* What the task asks:
Beginning at the line containing "Task: estimate the" in the material below and ending at the line containing "Measurements on it", return each line exactly and add nothing.

* Given data:
%%

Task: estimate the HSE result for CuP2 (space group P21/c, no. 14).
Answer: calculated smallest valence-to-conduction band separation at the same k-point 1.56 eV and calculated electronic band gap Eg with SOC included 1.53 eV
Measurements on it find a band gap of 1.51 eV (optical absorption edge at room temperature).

%%
%%

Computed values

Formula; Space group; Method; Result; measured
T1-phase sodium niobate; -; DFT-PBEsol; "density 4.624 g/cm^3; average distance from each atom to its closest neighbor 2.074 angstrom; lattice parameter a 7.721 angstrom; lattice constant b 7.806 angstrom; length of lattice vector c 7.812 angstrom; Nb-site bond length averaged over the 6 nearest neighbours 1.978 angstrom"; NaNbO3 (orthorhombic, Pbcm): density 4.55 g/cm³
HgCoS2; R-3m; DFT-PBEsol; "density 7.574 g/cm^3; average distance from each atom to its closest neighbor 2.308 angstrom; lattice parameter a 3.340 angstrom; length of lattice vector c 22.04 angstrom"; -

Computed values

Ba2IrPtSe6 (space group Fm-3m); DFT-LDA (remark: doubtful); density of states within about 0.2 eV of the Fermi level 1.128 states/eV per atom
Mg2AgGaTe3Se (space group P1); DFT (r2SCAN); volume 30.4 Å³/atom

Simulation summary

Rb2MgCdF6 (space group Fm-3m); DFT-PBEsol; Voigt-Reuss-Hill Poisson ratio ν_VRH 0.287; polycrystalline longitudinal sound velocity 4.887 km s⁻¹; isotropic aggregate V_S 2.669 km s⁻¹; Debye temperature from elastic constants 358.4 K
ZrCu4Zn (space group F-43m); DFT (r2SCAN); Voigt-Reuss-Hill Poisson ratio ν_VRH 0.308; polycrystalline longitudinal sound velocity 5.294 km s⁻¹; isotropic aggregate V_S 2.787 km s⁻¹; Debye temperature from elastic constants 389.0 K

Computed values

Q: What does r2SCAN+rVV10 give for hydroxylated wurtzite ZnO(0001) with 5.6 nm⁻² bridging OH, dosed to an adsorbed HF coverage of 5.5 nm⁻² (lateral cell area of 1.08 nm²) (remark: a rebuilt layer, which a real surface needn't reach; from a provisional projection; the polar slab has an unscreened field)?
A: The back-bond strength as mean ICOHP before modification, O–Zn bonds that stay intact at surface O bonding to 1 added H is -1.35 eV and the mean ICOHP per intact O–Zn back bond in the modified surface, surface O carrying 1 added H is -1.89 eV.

%%

* Output below:
Task: estimate the HSE result for CuP2 (space group P21/c, no. 14).
Answer: calculated smallest valence-to-conduction band separation at the same k-point 1.56 eV and calculated electronic band gap Eg with SOC included 1.53 eV
Measurements on it find a band gap of 1.51 eV (optical absorption edge at room temperature).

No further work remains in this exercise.